Thursday, January 18, 2007

It was the first snow of the season . . .

Looking out the window as I write this post, I see the first flakes of snow to hit New York this winter. Someone told me that New York hasn't gone this long without snow since the 19th century, and one could reasonably query whether the stuff falling right now really counts as snow - it certainly looks like snow when it's in the air, but it seems to dissolve by the time it hits the ground. A few minutes ago, I greeted the minister of the house, Father Greg Muckenhaupt, as he walked through the front door, umbrella in hand. "Is it raining or snowing?" I asked. "It's going back and forth," Greg said. And yet, as I write these words, the flakes outside are looking a bit more robust than they did when I saw Greg or when I started this post. This snow may be feeble compared to the winter Nor'easters of my childhood or the lake-effect storms I lived through in South Bend, but it still claims pride of place as the first snow New York has seen this winter.
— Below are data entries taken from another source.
1. Li2CaH4 (Pbam), (010) surface: ML-r²SCAN+rVV10 E_vac − E_VBM 5.50 eV
2. SrCaCr2O8 (I-4m2): ML-DFT (r2SCAN) ε(0) 8.1
3. Ca2MnGa3 (R-3m): ML-DFT (r2SCAN) bulk modulus B0 57 GPa
4. amorphous SiO2/HfO2 with an oxide layer of 75% Dy and 25% W: ML-DFT (r2SCAN) (remark: a learned potential made the glass; this method failed a lab check; the HfO2 is largely crystalline) threshold-voltage change (ΔVTH) -0.265 V
5. SrCo3O13P3 (P21/m, monoclinic): ML-hybrid DFT (HSE06) estimated band gap 2.41 eV
6. Al2LaAcCl12 (P21/c, monoclinic): ML-r²SCAN+rVV10 estimated band gap 4.42 eV
7. V3Na2Rb8TeSe16 (P4mm, tetragonal): ML-r²SCAN+rVV10 bulk modulus B0 18.3 GPa
8. S3H3O3F4 (C2/c, monoclinic): ML-r²SCAN+rVV10 electron effective mass m* 7.7 mₑ
9. HfLiKS3 (Cmcm, orthorhombic): ML-hybrid DFT (HSE06) estimated band gap 2.50 eV
10. amorphous SiBaBCaOxNy (Si:Ba:B:Ca = 52:35:7:6, O:N = 43:57): ML-DFT (r2SCAN) (remark: a learned potential made the glass) static dielectric constant 11.7
11. (103) Sn2AuMgCa4 surface (I4/mcm, tetragonal): ML-DFT (r2SCAN) work function φ 2.90 eV
12. ordered Zr1.5Ti1.5ZnCuO7 (Cc, monoclinic), titanium vacancy diffusion, ion charge: 3, path: the easiest: ML-r²SCAN on a learned potential's paths activation energy for migration 1.87 eV
13. amorphous S84Ta16 oxide: ML-DFT (r2SCAN) (remark: a learned potential made the glass) per-atom formation energy -2.11 eV per atom
14. AlPd2Ge (P21, monoclinic): ML-DFT (r2SCAN) bulk modulus B0 146 GPa
15. ordered K4Ba0.5Ca0.5Y6S12 (C2/m, monoclinic): ML-DFT (r2SCAN) ε(0) 12.3
16. CdHo4S7 (Cm, monoclinic), diffusion of interstitial holmium, ion charge: 1, path: the easiest: ML-HSE06 on a learned potential's paths activation energy for migration 1.71 eV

For me, the first snowfall of the season has a siren song quality to it - I can't help but be enchanted by that first sight of snowflakes floating earthward and (on days other than this one) the vision of a landscape (or cityscape) being slowly covered by an unblemished blanket of white snow. In due time, however, the sense of wonder that often accompanies the season's first snowfall gives way to irritation as newly-fallen snow morphs into salty, slushy, muddy muck. Winter is in many respects the dirtiest season, and snow is what makes it such. Even so, there are few times as magical as the first moments of the first snow of the season. Right now, I'm savoring those moments - half-hoping, perhaps, that this late and rather light first snow presages a particularly mild winter. AMDG.

1 Comments:

At 1/21/2007 12:56 AM, Anonymous Anonymous said...

I saw the first snowflakes from the window of my airplane and I was not happy to be leaving!